> **PROBLEM REQUIREMENTS**
Exactly as they appear below, repeat the lines from the one with "Within DFT-PBEsol, a" through the one with "0.299 states/eV per atom.", and no others.

> **DATA FOR THIS EXERCISE**
-- Opening Marker --

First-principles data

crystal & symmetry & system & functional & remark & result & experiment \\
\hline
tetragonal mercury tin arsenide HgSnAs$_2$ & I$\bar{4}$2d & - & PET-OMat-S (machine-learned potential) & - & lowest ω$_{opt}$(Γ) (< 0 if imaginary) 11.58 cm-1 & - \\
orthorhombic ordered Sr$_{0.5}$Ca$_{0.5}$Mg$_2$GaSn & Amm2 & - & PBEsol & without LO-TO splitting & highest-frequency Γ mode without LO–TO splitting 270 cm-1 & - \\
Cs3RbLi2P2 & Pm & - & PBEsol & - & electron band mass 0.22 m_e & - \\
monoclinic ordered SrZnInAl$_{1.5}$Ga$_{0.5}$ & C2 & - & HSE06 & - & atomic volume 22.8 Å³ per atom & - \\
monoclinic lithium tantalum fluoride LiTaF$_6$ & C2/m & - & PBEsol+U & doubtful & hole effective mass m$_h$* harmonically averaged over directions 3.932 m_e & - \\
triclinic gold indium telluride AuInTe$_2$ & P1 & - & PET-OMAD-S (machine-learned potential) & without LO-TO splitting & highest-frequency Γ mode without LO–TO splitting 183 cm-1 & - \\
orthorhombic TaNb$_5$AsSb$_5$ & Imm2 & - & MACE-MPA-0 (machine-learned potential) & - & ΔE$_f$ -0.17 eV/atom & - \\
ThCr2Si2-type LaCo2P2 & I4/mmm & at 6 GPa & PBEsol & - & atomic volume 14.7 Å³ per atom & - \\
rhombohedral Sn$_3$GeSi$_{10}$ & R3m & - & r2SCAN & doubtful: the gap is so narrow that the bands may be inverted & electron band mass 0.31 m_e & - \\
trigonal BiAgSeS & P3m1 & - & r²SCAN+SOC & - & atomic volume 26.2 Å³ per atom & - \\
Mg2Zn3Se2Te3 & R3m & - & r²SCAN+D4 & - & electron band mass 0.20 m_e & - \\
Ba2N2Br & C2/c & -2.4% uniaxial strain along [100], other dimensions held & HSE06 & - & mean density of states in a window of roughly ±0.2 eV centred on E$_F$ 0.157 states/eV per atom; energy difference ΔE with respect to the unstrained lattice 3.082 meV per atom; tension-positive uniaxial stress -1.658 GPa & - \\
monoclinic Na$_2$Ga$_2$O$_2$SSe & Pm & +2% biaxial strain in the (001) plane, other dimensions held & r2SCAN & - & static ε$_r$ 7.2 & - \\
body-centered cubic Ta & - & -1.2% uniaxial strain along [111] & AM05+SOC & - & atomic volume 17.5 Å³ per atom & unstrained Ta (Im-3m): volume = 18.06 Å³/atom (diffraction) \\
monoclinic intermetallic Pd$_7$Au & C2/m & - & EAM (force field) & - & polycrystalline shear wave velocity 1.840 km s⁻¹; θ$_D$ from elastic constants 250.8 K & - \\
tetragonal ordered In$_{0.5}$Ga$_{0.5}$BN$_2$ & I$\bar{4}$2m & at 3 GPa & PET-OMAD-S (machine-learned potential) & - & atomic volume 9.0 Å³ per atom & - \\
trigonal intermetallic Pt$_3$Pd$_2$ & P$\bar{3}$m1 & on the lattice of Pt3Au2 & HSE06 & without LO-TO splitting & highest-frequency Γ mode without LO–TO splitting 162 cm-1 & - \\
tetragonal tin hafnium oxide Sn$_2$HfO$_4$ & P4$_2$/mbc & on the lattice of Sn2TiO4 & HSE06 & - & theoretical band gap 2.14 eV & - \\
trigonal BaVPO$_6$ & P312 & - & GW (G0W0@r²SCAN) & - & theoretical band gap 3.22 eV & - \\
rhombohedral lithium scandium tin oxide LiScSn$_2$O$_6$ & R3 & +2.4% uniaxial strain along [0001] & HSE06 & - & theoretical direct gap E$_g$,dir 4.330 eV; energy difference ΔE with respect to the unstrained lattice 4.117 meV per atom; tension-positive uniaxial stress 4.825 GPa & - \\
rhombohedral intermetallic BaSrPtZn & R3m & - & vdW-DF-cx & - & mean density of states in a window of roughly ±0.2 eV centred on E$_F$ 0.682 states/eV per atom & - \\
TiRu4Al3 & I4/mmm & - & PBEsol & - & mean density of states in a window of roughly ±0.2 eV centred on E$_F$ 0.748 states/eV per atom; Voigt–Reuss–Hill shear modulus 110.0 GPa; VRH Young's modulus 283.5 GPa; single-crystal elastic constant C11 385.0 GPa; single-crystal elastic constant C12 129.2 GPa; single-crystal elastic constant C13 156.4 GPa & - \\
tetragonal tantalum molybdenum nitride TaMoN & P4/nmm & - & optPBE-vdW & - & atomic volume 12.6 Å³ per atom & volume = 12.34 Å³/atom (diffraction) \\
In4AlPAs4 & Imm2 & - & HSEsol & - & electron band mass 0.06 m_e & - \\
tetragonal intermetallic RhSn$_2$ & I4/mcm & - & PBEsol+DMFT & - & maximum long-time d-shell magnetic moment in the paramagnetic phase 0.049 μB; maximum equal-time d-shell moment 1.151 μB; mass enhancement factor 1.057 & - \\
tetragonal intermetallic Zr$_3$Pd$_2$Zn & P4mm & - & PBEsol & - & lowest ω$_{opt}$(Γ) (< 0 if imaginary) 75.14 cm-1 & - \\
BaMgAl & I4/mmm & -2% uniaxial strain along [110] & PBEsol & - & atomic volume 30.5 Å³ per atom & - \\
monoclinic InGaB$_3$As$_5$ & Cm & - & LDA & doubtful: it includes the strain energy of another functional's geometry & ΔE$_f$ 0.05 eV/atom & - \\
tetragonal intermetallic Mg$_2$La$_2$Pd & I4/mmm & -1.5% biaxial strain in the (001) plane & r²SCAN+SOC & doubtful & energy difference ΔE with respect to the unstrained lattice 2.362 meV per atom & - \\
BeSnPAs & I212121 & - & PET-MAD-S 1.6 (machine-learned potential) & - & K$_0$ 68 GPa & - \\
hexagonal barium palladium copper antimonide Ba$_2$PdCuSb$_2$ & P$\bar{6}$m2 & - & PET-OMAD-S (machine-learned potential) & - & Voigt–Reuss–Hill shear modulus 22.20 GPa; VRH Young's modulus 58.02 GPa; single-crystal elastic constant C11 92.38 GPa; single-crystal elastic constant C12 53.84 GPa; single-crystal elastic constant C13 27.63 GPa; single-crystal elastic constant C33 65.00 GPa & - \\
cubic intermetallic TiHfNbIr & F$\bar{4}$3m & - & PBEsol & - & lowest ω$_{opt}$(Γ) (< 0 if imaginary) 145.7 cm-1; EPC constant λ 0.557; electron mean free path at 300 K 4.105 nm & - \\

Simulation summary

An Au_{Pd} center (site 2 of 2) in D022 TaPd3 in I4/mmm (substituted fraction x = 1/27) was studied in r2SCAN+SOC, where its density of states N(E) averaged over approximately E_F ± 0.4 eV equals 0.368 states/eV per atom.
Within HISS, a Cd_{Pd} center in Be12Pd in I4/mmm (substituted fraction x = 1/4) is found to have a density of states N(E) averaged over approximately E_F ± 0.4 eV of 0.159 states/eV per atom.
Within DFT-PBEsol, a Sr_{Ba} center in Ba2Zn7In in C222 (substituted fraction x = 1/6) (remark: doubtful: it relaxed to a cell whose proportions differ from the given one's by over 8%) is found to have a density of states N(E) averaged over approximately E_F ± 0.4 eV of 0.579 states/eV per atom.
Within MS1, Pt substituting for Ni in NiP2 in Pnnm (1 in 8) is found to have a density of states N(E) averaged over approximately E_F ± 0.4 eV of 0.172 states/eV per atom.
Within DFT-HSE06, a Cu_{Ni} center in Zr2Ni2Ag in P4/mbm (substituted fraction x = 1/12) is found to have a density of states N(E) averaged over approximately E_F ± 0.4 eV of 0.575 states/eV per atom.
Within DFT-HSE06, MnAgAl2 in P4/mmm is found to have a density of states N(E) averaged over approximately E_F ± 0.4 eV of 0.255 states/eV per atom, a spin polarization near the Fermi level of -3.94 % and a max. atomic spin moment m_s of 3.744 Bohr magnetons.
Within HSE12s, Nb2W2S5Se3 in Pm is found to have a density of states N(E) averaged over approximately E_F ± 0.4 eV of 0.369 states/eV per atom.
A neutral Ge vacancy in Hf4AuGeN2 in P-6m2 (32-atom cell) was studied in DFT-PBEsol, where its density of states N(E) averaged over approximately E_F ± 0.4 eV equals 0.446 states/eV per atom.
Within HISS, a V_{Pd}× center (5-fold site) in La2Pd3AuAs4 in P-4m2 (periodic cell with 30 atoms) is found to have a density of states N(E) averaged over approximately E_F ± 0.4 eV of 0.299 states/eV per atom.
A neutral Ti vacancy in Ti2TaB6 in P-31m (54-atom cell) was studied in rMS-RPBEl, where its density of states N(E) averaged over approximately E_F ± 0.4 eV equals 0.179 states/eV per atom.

-- Closing Marker --

> **ANSWER SECTION**
Within DFT-PBEsol, a Sr_{Ba} center in Ba2Zn7In in C222 (substituted fraction x = 1/6) (remark: doubtful: it relaxed to a cell whose proportions differ from the given one's by over 8%) is found to have a density of states N(E) averaged over approximately E_F ± 0.4 eV of 0.579 states/eV per atom.
Within MS1, Pt substituting for Ni in NiP2 in Pnnm (1 in 8) is found to have a density of states N(E) averaged over approximately E_F ± 0.4 eV of 0.172 states/eV per atom.
Within DFT-HSE06, a Cu_{Ni} center in Zr2Ni2Ag in P4/mbm (substituted fraction x = 1/12) is found to have a density of states N(E) averaged over approximately E_F ± 0.4 eV of 0.575 states/eV per atom.
Within DFT-HSE06, MnAgAl2 in P4/mmm is found to have a density of states N(E) averaged over approximately E_F ± 0.4 eV of 0.255 states/eV per atom, a spin polarization near the Fermi level of -3.94 % and a max. atomic spin moment m_s of 3.744 Bohr magnetons.
Within HSE12s, Nb2W2S5Se3 in Pm is found to have a density of states N(E) averaged over approximately E_F ± 0.4 eV of 0.369 states/eV per atom.
A neutral Ge vacancy in Hf4AuGeN2 in P-6m2 (32-atom cell) was studied in DFT-PBEsol, where its density of states N(E) averaged over approximately E_F ± 0.4 eV equals 0.446 states/eV per atom.
Within HISS, a V_{Pd}× center (5-fold site) in La2Pd3AuAs4 in P-4m2 (periodic cell with 30 atoms) is found to have a density of states N(E) averaged over approximately E_F ± 0.4 eV of 0.299 states/eV per atom.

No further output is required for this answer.